Most of the CDM hydros – 402 projects – are in China, the world’s most prolific dam-builder. The majority of large hydros nearing completion in China are now applying for CDM credits. Yet there is no evidence of a substantial increase in the number of hydros under construction in China compared to recent years when hydro developers did not benefit from carbon credits.

“Money that should be supporting decarbonization in developing countries is flowing into the coffers of hydropower developers with the only effect on carbon emission levels being to increase them,” says Haya. “Hydro developers are repeatedly justifying their applications to the CDM with surreal arguments, such as that projects that are already completed will only be completed if they receive CDM revenue. Even worse is that the companies supposed to audit the developers’ claims and the CDM’s Executive Board seem prepared to endorse such Alice in Wonderland arguments.”

More than a third of the large hydros approved for credits by the CDM’s Executive Board (a UN body) were already completed before CDM approval. The majority of the projects (89 percent) were expected to be completed within a year following approval, and almost all (96 percent) within two years. As a large hydro project typically takes 4-8 years to build (on top of several years of project preparation), few if any of the developers of these projects could have realistically needed CDM credits to build their dams.

Haya’s investigation of hydro projects implies that the same flaws in the CDM’s conceptual basis and project vetting procedures also allow many non-hydro projects which are not additional to receive CDM credits.

Haya notes that many carbon market insiders will privately admit that CDM project applications are rife with deceptions and manipulation. “What will be the impact on the credibility of the CDM, and the Kyoto Protocol in general when word leaks out of the [conference] hallways?” asks Haya. “How wise is it for the main mechanism supporting climate change mitigation in developing countries to be standing on a foundation of lies?”

The CDM is the main global carbon trading vehicle. Its credits are expected to be widely used to help Europe and Japan meet their emission reduction commitments under the Kyoto Protocol. CDM offsets are also being proposed for use in emerging US carbon reduction schemes, including at the federal level and in California.

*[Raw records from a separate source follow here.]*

We ran DFT (r2SCAN) on lithium fluoride (Pnma) and found that its formation energy ΔEcp relative to the most competing phases is 70 meV atom⁻¹. We ran r2SCAN+rVV10 on Hg5Cd12GeSe6S12 (Cm) and found that its ΔHf is -0.56 eV per atom. We ran DFT (r2SCAN) on TlBa₂IrNb₂O₉ (R-3m) and found that its V/N is 14.7 A^3/atom. We ran DFT (r2SCAN) on FeV₃N₄(20-21) surface (P6₃/mmc) and found that its γ_surf is 2.70 J/m². When ZnMn₃Sc₈O₁₆(001) surface (P-4m2) is calculated with PET-MAD, on structures that it relaxed and DFT didn't (remark: on (001), next to Mn, O and Sc), the MLIP activation barrier Ea for H₂ dissociation from the gas phase at MLIP-optimized geometries is 1.20 eV, the H₂ dissociation barrier from the adsorbed state, with energies and relaxed structures from a machine-learned interatomic potential is 1.27 eV and the MLIP transition-state energy for H₂ dissociation on MLIP-relaxed structures is 1.20 eV. When Sc₃TaN₄ (Cmmm) is calculated with DFT (r2SCAN), the magnetic moment per atom is 0.00 μ_B/atom. When Ga₂Ti₂O₇ (C2/c) is calculated with derived from the study of a defect (r2SCAN, against HSE06's band edges), and from the study of self-trapping (r2SCAN, with the carrier's self-interaction removed), the reaction energy for replacement of a hole by a proton is -1.86 eV. When Mo₂Pd (C2/m) is calculated with DFT (r2SCAN), the V/N is 15.4 A^3/atom. When NbV₃Re₄(101) surface (I4/mmm) is calculated with DFT (r2SCAN), the γ_surf is 3.57 J/m². When Ba₂TiSnO₆ (Fm-3m) is calculated with hybrid DFT (HSE06), the theoretical band gap is 4.58 eV. When Th₃IrIn₅ (P-62m) is calculated with DFT (r2SCAN), the magnetic moment per atom is 0.00 μ_B/atom. When Hf₃WC₄ (Cmmm) is calculated with DFT (r2SCAN), the theoretical band gap is 0.00 eV. We ran r2SCAN+rVV10 on ordered NaMg₂In₀.₈Ga₀.₂Te₄(100) surface (Pmn2₁) and found that its γ_surf is 0.39 J/m². When Pt₄Ga₃Ge₅ (P-43m) is calculated with DFT (r2SCAN), the magnetic moment per atom is 0.00 μ_B/atom. We ran DFT (r2SCAN) on LaIr2Si2 (P4/nmm) and found that its ΔHf is -1.10 eV per atom. We ran r2SCAN+rVV10 on LiMgCd₄Zn₅InS₁₂ (P2/m) and found that its shear modulus is 20 GPa and its modulus of elasticity is 53 GPa.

Computed values

rev-vdW-DF2 run on Pb2In2Se5 (P-3m1) finished: E_form = -0.50 eV per atom
LDA run on ZnTe (P6_3mc, No. 186), +1% uniaxial strain along [0001] finished: average volume per atom = 28.1 Å³/atom; vs experiment: unstrained ZnTe (F-43m): volume = 28.22 Å³/atom (diffraction)
PBE+D3(BJ) run on W3MoSe6Te2 (Pm, No. 6), -0.8% biaxial strain in the (001) plane finished: harmonic mean of the directional hole effective masses = 1.116 m0, ΔE vs. the undeformed cell = 1.856 meV atom⁻¹, half-trace of the in-plane stress tensor (compression negative) = -1.706 GPa
PBE run on face-centered cubic Cu finished: DOS within ~0.4 eV of EF = 0.318 states/eV per atom, polycrystalline shear modulus in the Voigt-Reuss-Hill approximation = 51.18 GPa, modulus of elasticity (Hill average) = 136.8 GPa, highest phonon frequency at q = 0 for the cell used in the calculation = 238.3 cm^-1, ν (Hill average) = 0.337, isotropic aggregate VP = 4.859 km s⁻¹; vs experiment: shear modulus = 46 GPa (fcc), Young's modulus = 123 GPa (approximate value), Poisson's ratio = 0.33 (fcc, polycrystal), longitudinal speed of sound = 5010 m/s (298 K, rolled)
vdW-DF-C09 run on Ti3NbIrCu5 (Amm2), at 8 GPa finished: average volume per atom = 13.2 Å³/atom
r2SCAN run on B5AlN6 (R3, No. 146) finished: electron band mass = 0.45 m0
PET-OMat-S (machine-learned potential) run on In4Al4As3Sb5 (Pmm2) finished: bulk modulus B = 47 GPa
PBE+D3 run on luzonite-type In3GaAs4 (P-43m) (remark: doubtful; without LO-TO splitting) finished: ω_max(Γ) = 215 cm^-1
r2SCAN run on GaAl5As6 (Pmm2) finished: min. optical phonon freq. at Γ (imag. as negative) = 64.72 cm^-1, average high-frequency dielectric constant = 8.678, long-wavelength refractive index n∞ averaged over polarisation directions = 2.946
PBEsol run on rutile VO2 (P4_2/mnm, No. 136), +1.2% uniaxial strain along [001] finished: strain averaged over the two transverse directions = -0.340 %
PBE0 run on ordered In0.5Ga0.5As (P3m1, No. 156) finished: calculated electronic band gap = 1.14 eV; vs experiment: In0.5Ga0.5As (alloy): band gap = 0.8 eV (polycrystal, 100 K, direct, n = 5e16 to 2.5e18 cm-3, photoconductivity)
optB88-vdW run on hexagonal ZnIn2S4 (P6_3mc, No. 186), -3% uniaxial strain along [1-100] (remark: doubtful: the gap is so narrow that the bands may be crossed or inverted) finished: calculated electronic band gap = 0.04 eV; vs experiment: unstrained ZnIn2S4 (hexagonal, P63mc): band gap = 2.5 eV (powder, 300 K, UV-Vis diffuse reflectance)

The large dams now angling for CDM certification also impose significant environmental and social damage. The massive 880 MW Campos Novos Dam in Brazil (completed in 2005, yet applied for credits in 2007) displaced 3,000 people, many without being granted the promised compensation. Local project opponents were subjected to arbitrary arrests and police violence.

Fortunately, three-quarters of the hydros in the CDM pipeline have not yet been approved by the Executive Board, so there is still time for the Board to reject most of these projects. Doing so would send a strong signal that it takes seriously the principle of additionality. International Rivers gives several recommendations for minimizing conflicts of interest, preventing projects under construction or already completed from obtaining CDM funding, and making adherence to World Commission on Dams social and environmental guidelines mandatory. In the longer term, the CDM desperately needs to be completely restructured or replaced. It is particularly important to eliminate the need to prove additionality on a project-by-project basis, which is ultimately impossible with any degree of accuracy.